Editor’s note: We received many responses to our request for current and retired Foreign Service officers and their families to share their stories. We’ve chosen a few that provide a snapshot of some of the close calls for these Americans representing our government abroad.
Does Islamabad, Pakistan, in November 1979 mean anything? Was there as dependent spouse working part time. Sat in the vault not knowing that my three children at school were frightened. Two were hiding in the bathroom, the other going with a friend as her sister had told her “stay with him until I return.”
Dependent of deceased
State Department employee
I was associated with the FS from 1971-75 as a spouse, and from 1976-2004 as an active duty FSO and then senior Foreign Service officer. My husband and I were among the first 10 officer/officer couples to pioneer what are now known as FS tandems. My husband’s tour in Mexico in the early 1970s exposed us to widespread demonstrations against the United States in connection with the downfall of the Allende regime in Chile and to two kidnappings, one of which ended in the death of a junior officer.
At the request of the FBI during that tour, I substituted for Andrea Patterson (whom they thought I resembled) for a scheduled meeting with her husband’s kidnappers when she was not able to make the appointed meeting time, but the kidnappers never appeared. During my first posting abroad as an officer in Rome, my husband, who was the ambassador’s executive assistant, and I were most unnerved by the discovery of maps of our 5-year-old daughter’s bus route, and associated plans to ambush it, during an Italian government raid on a cell of the Red Brigade terrorist group, the same group that killed Italian Prime Minister Aldo Moro. Every one of our subsequent postings abroad had high security moments due to local health hazards, political unrest, anti-Americanism and mass demonstrations, but none was as bone-chilling as the plans found for that bus.
Stephanie Smith Kinney
I was a Foreign Service officer from 1969 until 2009 and served a majority of that time in Africa, Asia or Europe.

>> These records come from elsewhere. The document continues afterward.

Computed values

formula, space group, system, method, remark, atomic volume [Å^3/atom], experiment
elemental sulfur, Cmcm, at a pressure of 6 GPa, rev-vdW-DF2, -, 19.4, "S (Fddd) at ambient pressure: volume 25.76 Å³/atom (298 K, diffraction)"
orthorhombic BeSiN2, Pna21, -, PET-OMAD-S (machine-learned potential), -, 8.3, volume 8.36 Å³/atom (diffraction)
Ba2ZnAsSb, Cmc21, -, DFT (PBEsol), -, 33.1, -
lead zinc tungstate, I4/m, at a pressure of 12 GPa, DFT (r2SCAN), -, 12.0, -
C8H10N2, P21/c, at a pressure of 4 GPa, PET-MAD-S 1.6+D3(BJ) (machine-learned potential), -, 7.3, "C8H10N2 (P21/c) at ambient pressure: volume 9.35 Å³/atom (295 K, diffraction)"
Ge2SnSSe2, C2, -, DFT (LDA), -, 22.1, -
NaLa2TaO6, P21/c, under biaxial strain of +0.8% in the (100) plane, DFT (PBEsol), -, 13.9, -
Cd5SnSe4Te2, Pmm2, -, DFT (PBEsol), -, 25.0, -
NbFe4Co, F-43m, -, DFT (PBEsol), -, 11.7, -
MoNi3Ag4, R3m, -, EAM (force field), -, 15.3, -
Ga6N3PAs2, P3m1, -, PET-OMAD-S (machine-learned potential), -, 16.2, -
CB4Cl6O, R3m, at a pressure of 1 GPa, r2SCAN+D3(BJ), -, 19.6, "CB4Cl6O (R3m) at ambient pressure: volume 22.69 Å³/atom (292 K, diffraction)"
PbSn2HgSe4, Imma, "Imma-ordered, unlike-pair fraction 62%", PET-OMat-S (machine-learned potential), -, 27.6, -
TaWNb2Si4As4, I4mm, -, DFT (PBEsol), -, 15.6, -
Hf3ZrO2, C2/m, -, DFT (PBEsol), -, 15.1, -
Hf2Mn3Fe, R-3m, -, DFT (PBEsol), -, 13.5, -
TiPtTe4, P2/m, at 1.5 GPa, rev-vdW-DF2, -, 25.8, -
GeBiSbSe4, Pm, "Pm-ordered, unlike-pair fraction 67%", r2SCAN+rVV10, -, 26.7, -
Zn2Gd, Fd-3m, -, DFT (PBEsol), not the ground state, 18.5, -
Rb2TlTb3S6, C2/m, at a pressure of 1 GPa, DFT (PBEsol), -, 25.6, -
V2MoO8, Cmm2, -, DFT (r2SCAN), -, 13.0, volume 13.18 Å³/atom (diffraction)
Ta5CoSi2, P-4m2, -, optB86b-vdW, -, 15.7, -
KFeO6I, P312, at 5 GPa, SCAN+rVV10, -, 13.2, -
cadmium(II) selenide, Cmcm, -, rev-vdW-DF2, -, 25.1, CdSe (P63mc): volume 28.05 Å³/atom (diffraction)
| crystal | space group | system | method | remark | cell length a [Å] | unit-cell parameter c [Å] | mean nearest-neighbour (NN) spacing [Å] | minimum distance from Pd to its nearest neighbors [Å] | experimental value |
|---|---|---|---|---|---|---|---|---|---|
| YbPdAs | P$\bar{6}$2m, no. 189 | at a pressure of 6 GPa | DFT (r2SCAN) | doubtful: two programs disagree under PBEsol | 6.701 | 4.129 | 2.680 | 2.597 | YbPdAs (hexagonal ZrNiAl-type, P-62m) at ambient pressure: a = 7.002, c = 3.914 Å (300 K, powder neutron diffraction) |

DFT results

At the DFT-LDA level, gallium-doped ZrO2 in the polar Pca2_1 phase, Ga on 6.25% of cation sites with compensating V_O on 1.56% of O sites ((111) film, -1% epitaxial strain, one Zr30Ga2O63 SQS supercell) (remark: not checked against measurements; the polar phase is strongly distorted) shows a cell parameter a of 5.184 angstrom, a unit-cell parameter b of 5.004 angstrom and a unit-cell dimension along the c axis of 5.023 angstrom.

At the HSE level, Sc-doped wurtzite AlN with Sc on 20.8% of cation sites (no applied stress, one SQS realization with cell contents Al38Sc10N48) shows a cell parameter a of 3.200 angstrom and a unit-cell dimension along the c axis of 5.002 angstrom.

At the r²SCAN level, cubic rocksalt (B1) GaN with zinc and molybdenum substituting 6.25% and 2.08% of the cations, respectively (no applied stress, one SQS realization with cell contents Ga44Zn3MoN48) (remark: not checked against measurements) shows a cell parameter a of 4.234 angstrom.

At the GGA-PBEsol level, rutile-type TiO2 with 1 Sn substituted for Ti per 8 formula units (P1 film, (101) orientation, epitaxially clamped to MoO2, axes of the rutile aristotype) (remark: not checked against measurements; for one orientation of the dopants) shows a lattice parameter along the a axis of 4.643 angstrom, a b lattice parameter of 4.846 angstrom, a length of lattice vector c of 2.948 angstrom, a Vf.u. of 33.15 Å^3 and a largest departure of a unit-cell angle from 90° of 1.9 degrees.

According to GGA-PBEsol, tetragonal ZrO2 (P4_2/nmc, tetragonal) (tetragonal structure) has a unit-cell edge length a of 3.585 angstrom and a length of lattice vector c of 5.179 angstrom. Measurements on it find a = 5.09, c = 5.18 Å (tetragonal).

At the r²SCAN+rVV10 level, anatase TiO2 co-doped with 1 Mg substituting for Ti and 2 interstitial H per 8 formula units (space group P1, fully optimized lattice, most stable atomic arrangement found, axes referred to ideal anatase with a ≤ b) (remark: not checked against measurements) shows a lattice parameter along the a axis of 3.767 angstrom, a b lattice parameter of 3.768 angstrom, a length of lattice vector c of 9.629 angstrom, a Vf.u. of 34.17 Å^3 and a largest departure of a unit-cell angle from 90° of 0.4 degrees.

According to r²SCAN+rVV10, rutile TiO2 with 2 Ti replaced by Al and 1 oxygen vacancy in a supercell of 24 formula units (lowest arrangement found, stress-free, space group Amm2, the ideal rutile cell's axes a ≤ b) (remark: not checked against measurements) has a lattice parameter along the a axis of 4.572 angstrom, a b lattice parameter of 4.572 angstrom, a length of lattice vector c of 2.949 angstrom, a Vf.u. of 30.82 Å^3 and a largest departure of a unit-cell angle from 90° of 0.7 degrees.

According to GGA-PBEsol, Hf0.5Zr0.5O2:Ti (Pca2₁, Ti on 12.5% of cation sites) (no applied stress, one SQS realization with cell contents Hf14Zr14Ti4O64) (remark: not checked against measurements) has a cell parameter a of 5.225 angstrom, a unit-cell parameter b of 4.992 angstrom and a unit-cell dimension along the c axis of 5.029 angstrom.

According to HSE, Y-doped wurtzite Al0.83Sc0.17N with Y on 12.5% of cation sites (no applied stress, one SQS realization with cell contents Al34Sc8Y6N48) (remark: not checked against measurements) has a cell parameter a of 3.281 angstrom and a unit-cell dimension along the c axis of 5.041 angstrom.

At the r²SCAN level, polar orthorhombic (Pca21) Hf0.5Zr0.5O2 with Ce on 6.25% of the cation sites ((111) film at 0% biaxial strain, one quasi-random Hf15Zr15Ce2O64 cell) (remark: not checked against measurements) shows a cell parameter a of 5.281 angstrom, a unit-cell parameter b of 5.084 angstrom and a unit-cell dimension along the c axis of 5.110 angstrom.

At the HSE level, La-doped wurtzite Al0.75Sc0.25N with La on 4.17% of cation sites (no applied stress, one SQS realization with cell contents Al34Sc12La2N48) (remark: not checked against measurements) shows a cell parameter a of 3.254 angstrom and a unit-cell dimension along the c axis of 5.058 angstrom.

According to r²SCAN, Nb2InC MAX phase has a unit-cell edge length a of 3.181 angstrom and a length of lattice vector c of 14.450 angstrom. Measurements on Nb2InC (P63/mmc) find a = 3.17 Å (MAX phase).

According to r²SCAN+rVV10, layered hexagonal (held flat) ZnO with Mg on 25% of the cation sites, with the dopants filling whole columns along c (stress-free, Zn36Mg12O48 cell) (remark: not checked against measurements) has a cell parameter a of 3.439 angstrom and a unit-cell dimension along the c axis of 4.344 angstrom.

At the GGA-PBEsol level, a rutile-type TiO2–SiO2 superlattice with (001) interfaces (2 and 2 cation planes in turn, stress-free, space group P21, the ideal rutile cell's axes a ≤ b) (remark: not checked against measurements) shows a lattice parameter along the a axis of 4.371 angstrom, a b lattice parameter of 4.372 angstrom, a length of lattice vector c of 2.846 angstrom and a Vf.u. of 27.20 Å^3.

According to HSE, (Li, Ti)-codoped w-GaN with Li on 12.5% and Ti on 25% of cation sites (no applied stress, one SQS realization with cell contents Ga30Ti12Li6N48) (remark: not checked against measurements) has a cell parameter a of 3.235 angstrom and a unit-cell dimension along the c axis of 5.102 angstrom.

According to r²SCAN+rVV10, anatase-type TiO2 doped with 1 Ti-site Be and 2 O-site F per 16 formula units (space group P1, fully optimized lattice, most stable atomic arrangement found, axes referred to ideal anatase with a ≤ b) (remark: not checked against measurements) has a lattice parameter along the a axis of 3.771 angstrom, a b lattice parameter of 3.775 angstrom, a length of lattice vector c of 9.503 angstrom, a Vf.u. of 33.82 Å^3 and a largest departure of a unit-cell angle from 90° of 0.3 degrees.

According to DFT-LDA, zinc blende Al0.75Sc0.25N co-doped with 4.17% Ca and 4.17% Zr on the cation sites (no applied stress, one SQS realization with cell contents Al32Sc12Zr2Ca2N48) (remark: not checked against measurements) has a cell parameter a of 4.515 angstrom.

According to GGA-PBEsol, rocksalt-structured Al0.67Sc0.33N with substitutional La at a cation fraction of 16.7% (no applied stress, one SQS realization with cell contents Al24Sc16La8N48) (remark: not checked against measurements) has a cell parameter a of 4.488 angstrom.

According to r²SCAN, B2 NiBe (remark: the lattice has imaginary phonons at 295 K in one or more functionals) has a unit-cell edge length a of 2.588 angstrom. Experiment gives it a = 2.608 Å (CsCl type (B2)).

At the r²SCAN level, Ge-doped wurtzite Al0.75Sc0.25N with Ge on 12.5% of cation sites and charge-compensating vacancies on 4.17% of cation sites (no applied stress, one SQS realization with cell contents Al28Sc12Ge6N48) (remark: not checked against measurements) shows a cell parameter a of 3.240 angstrom and a unit-cell dimension along the c axis of 5.013 angstrom.

At the r²SCAN level, orthorhombic Pd2Al (Pnma, orthorhombic) (lattice constants ordered as b < a < c) shows a unit-cell edge length a of 5.419 angstrom, a b-axis lattice constant of 4.076 angstrom and a length of lattice vector c of 7.792 angstrom.

According to RPBE, hexagonal CaZn5 (P6/mmm, hexagonal) has a unit-cell edge length a of 5.4814 angstrom and a length of lattice vector c of 4.2957 angstrom. As measured, CaZn5 (P6/mmm) has a = 5.427, c = 4.199 Å (CaCu5 type).

According to r²SCAN, polar orthorhombic (Pca21) ZrO2 with Nd on 6.25% of the cation sites and compensating vacancies on 1.56% of the O sites (stress-free, one quasi-random Zr30Nd2O63 cell) (remark: not checked against measurements) has a cell parameter a of 5.311 angstrom, a unit-cell parameter b of 5.096 angstrom and a unit-cell dimension along the c axis of 5.136 angstrom.

According to r²SCAN, tetragonal Hf3Ge2 (P4/mbm, tetragonal) has a unit-cell edge length a of 7.117 angstrom and a length of lattice vector c of 3.701 angstrom. In the lab, it shows a = 7.06, c = 3.72 Å (U3Si2 type).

I would have never imagined that in the late ’80s, when I was in Barcelona as consul general, my consulate would be bombed, but it was! Fortunately, we escaped with only several injuries, but it could have been much worse. The point here is that serving the U.S. abroad is a risky and dangerous business. While I considered it an honor and a privilege to represent America abroad, security was never far from my thoughts. The Foreign Service needs more resources to do our jobs and to carry out the U.S. foreign policy goals and objectives in better-protected environments overseas.
Ruth A. Davis,
I was in the embassy in Rabat, Morocco, during the Six-Day War. While we were doing contingency planning to evacuate the American community, we were visited by representatives of the American airline that would support the evacuation. The worst-case scenario was that there would be time for only one aircraft to come down from Lisbon to take out as many as possible. In that case, the airline representatives said, they would take out all of the seats in the plane and the evacuees would lie down shoulder-to-shoulder, feet-to-feet on the floor of the plane. The sketch of this option looked to me exactly like the diagrams in the history books depicting the loading of slave ships coming to America.
Alfred R. Barr
When Martin Luther King was killed, I was the only American stationed in what was then Luluabourg, Zaire. Friends immediately called me to warn of impending mob action. Indeed, the provincial governor warned that anyone touching a hair on my head would have him to deal with.
When I got to our American Cultural Center, it was still locked up and my local personnel were standing across the street. I went inside and dragged a table outside and then went back and got some large sheets of paper and a pen in a pen holder. When the first elements of the mob arrived, I held out the pen and asked who wanted to be the first to sign the condolence book. After a brief pause, the mob calmed down and got into line to sign. By that time there was also a significant police presence at the scene. Only a few windows were broken in the excitement.
Other American installations in Africa weren’t as lucky.
Merton L. Bland,
foreign service officer
I served as an officer in the U.S. Foreign Service from 1957 to 1985. That included Hong Kong, Vietnam, Angola twice, Jamaica and Morocco. I received a number of awards during my career. The most significant to me was the gold Award for Valor. It was presented to me in person by Larry Eagleburger, the only FSO to become Secretary of State. I have a photo of that ceremony. The main basis for the award was for my rescue of about 20 U.S. and Canadian missionaries who were in great danger during the civil war from remote locations in Angola shortly before Angola became independent.
I am a past president of diplomatic and consular officers, retired, which has many members on active duty. One such member was Ambassador Christopher Stevens, who gave up his life for our country in Benghazi, Libya, last week.